> [REQUIRED ACTION] Give the lines below again exactly, starting with the line that holds "ZrGe₂SiO₈ (space group" and going on through the line that holds "RuCo2NiSi8 (space group".
BEGIN
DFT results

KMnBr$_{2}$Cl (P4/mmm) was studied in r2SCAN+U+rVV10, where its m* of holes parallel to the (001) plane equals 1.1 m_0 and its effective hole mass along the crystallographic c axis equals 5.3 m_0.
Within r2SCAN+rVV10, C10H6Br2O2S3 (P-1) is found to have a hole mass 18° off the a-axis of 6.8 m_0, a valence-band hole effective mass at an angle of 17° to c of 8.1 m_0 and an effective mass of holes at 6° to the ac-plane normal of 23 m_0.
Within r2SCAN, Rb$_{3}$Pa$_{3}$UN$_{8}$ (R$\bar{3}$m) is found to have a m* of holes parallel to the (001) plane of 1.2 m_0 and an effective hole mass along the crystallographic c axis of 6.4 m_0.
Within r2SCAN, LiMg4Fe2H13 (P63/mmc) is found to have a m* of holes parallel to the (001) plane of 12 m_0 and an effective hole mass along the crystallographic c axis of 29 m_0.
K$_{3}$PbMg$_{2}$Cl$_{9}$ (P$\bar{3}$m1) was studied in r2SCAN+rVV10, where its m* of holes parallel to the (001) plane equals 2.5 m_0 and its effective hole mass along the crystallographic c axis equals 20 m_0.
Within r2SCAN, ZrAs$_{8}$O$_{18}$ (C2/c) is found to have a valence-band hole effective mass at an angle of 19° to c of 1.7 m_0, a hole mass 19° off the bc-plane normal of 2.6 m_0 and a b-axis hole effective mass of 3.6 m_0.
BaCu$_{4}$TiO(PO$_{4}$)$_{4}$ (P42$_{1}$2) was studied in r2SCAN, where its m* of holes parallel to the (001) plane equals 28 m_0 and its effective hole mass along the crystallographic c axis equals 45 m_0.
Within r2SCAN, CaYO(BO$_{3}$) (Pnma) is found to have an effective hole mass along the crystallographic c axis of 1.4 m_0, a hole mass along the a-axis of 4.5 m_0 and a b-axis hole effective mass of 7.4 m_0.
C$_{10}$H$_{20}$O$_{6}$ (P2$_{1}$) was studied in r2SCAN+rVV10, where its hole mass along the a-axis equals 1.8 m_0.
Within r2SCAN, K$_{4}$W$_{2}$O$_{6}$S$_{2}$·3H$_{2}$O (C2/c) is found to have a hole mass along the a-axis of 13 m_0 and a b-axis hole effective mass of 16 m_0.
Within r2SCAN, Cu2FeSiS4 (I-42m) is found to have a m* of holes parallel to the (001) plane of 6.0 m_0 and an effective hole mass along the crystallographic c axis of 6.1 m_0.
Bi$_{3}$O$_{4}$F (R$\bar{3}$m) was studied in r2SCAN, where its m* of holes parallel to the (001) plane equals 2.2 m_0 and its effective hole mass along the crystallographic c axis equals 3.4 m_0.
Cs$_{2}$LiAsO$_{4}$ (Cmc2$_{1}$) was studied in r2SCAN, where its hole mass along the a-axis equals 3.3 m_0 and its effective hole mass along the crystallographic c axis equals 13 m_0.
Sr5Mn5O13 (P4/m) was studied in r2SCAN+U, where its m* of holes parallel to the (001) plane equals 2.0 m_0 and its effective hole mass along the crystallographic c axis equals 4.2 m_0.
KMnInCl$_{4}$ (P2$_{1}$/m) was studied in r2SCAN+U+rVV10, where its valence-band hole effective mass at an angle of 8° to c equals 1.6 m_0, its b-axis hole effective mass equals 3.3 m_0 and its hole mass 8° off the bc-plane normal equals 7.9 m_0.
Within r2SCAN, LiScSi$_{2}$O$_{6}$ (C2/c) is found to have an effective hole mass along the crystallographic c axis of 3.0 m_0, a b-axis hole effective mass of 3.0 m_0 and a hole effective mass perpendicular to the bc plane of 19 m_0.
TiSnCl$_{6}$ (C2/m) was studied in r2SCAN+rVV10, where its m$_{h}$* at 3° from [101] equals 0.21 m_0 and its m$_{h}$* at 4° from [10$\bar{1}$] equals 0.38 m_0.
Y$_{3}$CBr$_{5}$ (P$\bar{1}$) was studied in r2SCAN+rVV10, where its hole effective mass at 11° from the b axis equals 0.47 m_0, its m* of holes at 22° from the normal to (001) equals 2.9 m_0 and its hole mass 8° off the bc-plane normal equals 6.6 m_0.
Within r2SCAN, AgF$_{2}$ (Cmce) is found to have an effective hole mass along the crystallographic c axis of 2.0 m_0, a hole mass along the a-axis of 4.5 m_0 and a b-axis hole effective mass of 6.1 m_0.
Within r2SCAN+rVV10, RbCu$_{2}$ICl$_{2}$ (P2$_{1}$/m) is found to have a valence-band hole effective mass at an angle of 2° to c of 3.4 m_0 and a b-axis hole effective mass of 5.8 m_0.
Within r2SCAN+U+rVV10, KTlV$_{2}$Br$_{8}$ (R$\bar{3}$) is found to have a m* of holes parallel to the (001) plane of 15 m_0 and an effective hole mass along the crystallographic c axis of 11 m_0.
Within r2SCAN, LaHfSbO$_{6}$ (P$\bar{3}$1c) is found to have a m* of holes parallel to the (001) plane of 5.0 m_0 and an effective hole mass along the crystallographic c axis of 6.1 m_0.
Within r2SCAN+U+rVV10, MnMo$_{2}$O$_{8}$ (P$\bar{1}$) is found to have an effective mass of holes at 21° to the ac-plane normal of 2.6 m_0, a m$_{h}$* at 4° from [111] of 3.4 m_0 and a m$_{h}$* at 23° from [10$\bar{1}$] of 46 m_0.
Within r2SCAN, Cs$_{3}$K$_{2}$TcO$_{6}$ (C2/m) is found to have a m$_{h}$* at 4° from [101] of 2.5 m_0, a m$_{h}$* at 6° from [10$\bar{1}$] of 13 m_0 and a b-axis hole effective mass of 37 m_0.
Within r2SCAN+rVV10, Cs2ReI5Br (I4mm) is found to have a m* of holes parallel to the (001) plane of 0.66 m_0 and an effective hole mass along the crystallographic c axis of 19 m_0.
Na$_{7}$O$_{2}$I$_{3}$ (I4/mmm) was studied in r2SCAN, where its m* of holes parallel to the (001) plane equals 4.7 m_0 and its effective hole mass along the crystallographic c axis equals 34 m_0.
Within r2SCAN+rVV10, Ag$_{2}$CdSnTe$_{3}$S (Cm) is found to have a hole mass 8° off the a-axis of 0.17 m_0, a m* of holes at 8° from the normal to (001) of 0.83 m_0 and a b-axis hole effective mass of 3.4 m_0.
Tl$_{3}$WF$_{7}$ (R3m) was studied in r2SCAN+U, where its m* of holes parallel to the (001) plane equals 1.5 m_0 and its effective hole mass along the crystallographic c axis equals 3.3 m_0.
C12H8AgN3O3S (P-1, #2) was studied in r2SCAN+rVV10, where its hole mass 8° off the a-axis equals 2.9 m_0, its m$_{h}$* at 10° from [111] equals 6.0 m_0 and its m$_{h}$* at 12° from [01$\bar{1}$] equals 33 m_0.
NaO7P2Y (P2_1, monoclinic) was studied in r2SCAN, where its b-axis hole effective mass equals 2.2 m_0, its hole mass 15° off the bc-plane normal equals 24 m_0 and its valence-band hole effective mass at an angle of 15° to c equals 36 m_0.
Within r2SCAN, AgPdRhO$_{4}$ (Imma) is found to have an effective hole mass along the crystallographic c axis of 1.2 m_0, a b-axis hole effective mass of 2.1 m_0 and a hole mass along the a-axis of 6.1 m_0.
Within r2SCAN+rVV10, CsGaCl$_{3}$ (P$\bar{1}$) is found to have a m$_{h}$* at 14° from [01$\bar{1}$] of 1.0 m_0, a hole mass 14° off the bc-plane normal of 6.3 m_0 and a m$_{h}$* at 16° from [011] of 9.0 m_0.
END
BEGIN
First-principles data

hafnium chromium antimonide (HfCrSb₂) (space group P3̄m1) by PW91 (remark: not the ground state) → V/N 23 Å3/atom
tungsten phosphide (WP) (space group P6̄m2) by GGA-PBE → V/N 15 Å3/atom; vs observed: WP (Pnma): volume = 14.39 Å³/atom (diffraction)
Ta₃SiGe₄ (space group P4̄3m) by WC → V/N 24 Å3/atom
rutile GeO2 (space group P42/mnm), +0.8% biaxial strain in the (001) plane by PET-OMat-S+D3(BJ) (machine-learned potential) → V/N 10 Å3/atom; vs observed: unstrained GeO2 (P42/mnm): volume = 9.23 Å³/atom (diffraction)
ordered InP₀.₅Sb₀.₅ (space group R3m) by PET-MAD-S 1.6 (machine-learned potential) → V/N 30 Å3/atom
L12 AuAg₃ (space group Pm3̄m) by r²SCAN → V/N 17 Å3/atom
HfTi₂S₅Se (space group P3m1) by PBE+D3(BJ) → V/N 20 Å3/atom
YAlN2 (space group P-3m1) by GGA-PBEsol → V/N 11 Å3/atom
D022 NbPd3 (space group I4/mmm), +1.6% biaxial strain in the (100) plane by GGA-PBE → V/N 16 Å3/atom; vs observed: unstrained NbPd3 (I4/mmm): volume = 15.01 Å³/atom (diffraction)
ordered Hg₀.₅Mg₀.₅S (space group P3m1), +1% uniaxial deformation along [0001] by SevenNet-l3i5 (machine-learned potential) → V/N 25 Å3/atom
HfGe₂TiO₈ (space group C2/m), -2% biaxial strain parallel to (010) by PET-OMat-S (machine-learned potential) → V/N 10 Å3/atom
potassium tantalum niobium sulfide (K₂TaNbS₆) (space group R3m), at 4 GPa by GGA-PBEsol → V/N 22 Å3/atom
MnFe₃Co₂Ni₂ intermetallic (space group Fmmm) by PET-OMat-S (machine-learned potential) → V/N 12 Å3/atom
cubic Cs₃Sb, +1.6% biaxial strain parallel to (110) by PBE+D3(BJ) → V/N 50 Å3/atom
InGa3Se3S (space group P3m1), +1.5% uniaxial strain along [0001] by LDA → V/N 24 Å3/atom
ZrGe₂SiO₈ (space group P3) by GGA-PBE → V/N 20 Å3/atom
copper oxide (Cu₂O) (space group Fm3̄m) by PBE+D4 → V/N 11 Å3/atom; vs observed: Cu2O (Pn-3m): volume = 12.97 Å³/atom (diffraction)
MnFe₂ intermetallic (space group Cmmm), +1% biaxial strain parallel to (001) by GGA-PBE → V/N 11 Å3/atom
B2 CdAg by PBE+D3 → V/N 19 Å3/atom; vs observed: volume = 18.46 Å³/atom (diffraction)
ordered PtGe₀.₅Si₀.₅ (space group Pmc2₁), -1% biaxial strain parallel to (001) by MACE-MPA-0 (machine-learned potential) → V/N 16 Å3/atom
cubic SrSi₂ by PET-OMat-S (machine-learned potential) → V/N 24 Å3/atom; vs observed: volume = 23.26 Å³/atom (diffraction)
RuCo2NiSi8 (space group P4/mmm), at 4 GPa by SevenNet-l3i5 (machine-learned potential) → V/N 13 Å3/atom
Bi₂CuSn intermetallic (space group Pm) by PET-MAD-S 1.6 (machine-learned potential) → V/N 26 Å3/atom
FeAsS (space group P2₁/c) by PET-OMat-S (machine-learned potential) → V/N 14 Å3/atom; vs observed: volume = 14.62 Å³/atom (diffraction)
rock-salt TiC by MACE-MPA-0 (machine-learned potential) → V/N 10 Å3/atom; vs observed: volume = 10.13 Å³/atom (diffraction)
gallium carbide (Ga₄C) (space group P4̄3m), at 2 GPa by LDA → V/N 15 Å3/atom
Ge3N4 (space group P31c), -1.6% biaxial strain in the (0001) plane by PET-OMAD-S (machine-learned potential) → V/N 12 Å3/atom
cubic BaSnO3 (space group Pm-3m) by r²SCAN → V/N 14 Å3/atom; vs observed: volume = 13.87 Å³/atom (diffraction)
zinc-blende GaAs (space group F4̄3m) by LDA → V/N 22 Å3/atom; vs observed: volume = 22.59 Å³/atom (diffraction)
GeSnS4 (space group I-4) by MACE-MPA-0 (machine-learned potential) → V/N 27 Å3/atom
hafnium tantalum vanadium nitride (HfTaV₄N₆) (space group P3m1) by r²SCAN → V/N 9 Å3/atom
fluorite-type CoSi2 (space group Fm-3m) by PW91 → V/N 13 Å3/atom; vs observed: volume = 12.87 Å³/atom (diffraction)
END
> [RESPONSE TO THE TASK]
ZrGe₂SiO₈ (space group P3) by GGA-PBE → V/N 20 Å3/atom
copper oxide (Cu₂O) (space group Fm3̄m) by PBE+D4 → V/N 11 Å3/atom; vs observed: Cu2O (Pn-3m): volume = 12.97 Å³/atom (diffraction)
MnFe₂ intermetallic (space group Cmmm), +1% biaxial strain parallel to (001) by GGA-PBE → V/N 11 Å3/atom
B2 CdAg by PBE+D3 → V/N 19 Å3/atom; vs observed: volume = 18.46 Å³/atom (diffraction)
ordered PtGe₀.₅Si₀.₅ (space group Pmc2₁), -1% biaxial strain parallel to (001) by MACE-MPA-0 (machine-learned potential) → V/N 16 Å3/atom
cubic SrSi₂ by PET-OMat-S (machine-learned potential) → V/N 24 Å3/atom; vs observed: volume = 23.26 Å³/atom (diffraction)
RuCo2NiSi8 (space group P4/mmm), at 4 GPa by SevenNet-l3i5 (machine-learned potential) → V/N 13 Å3/atom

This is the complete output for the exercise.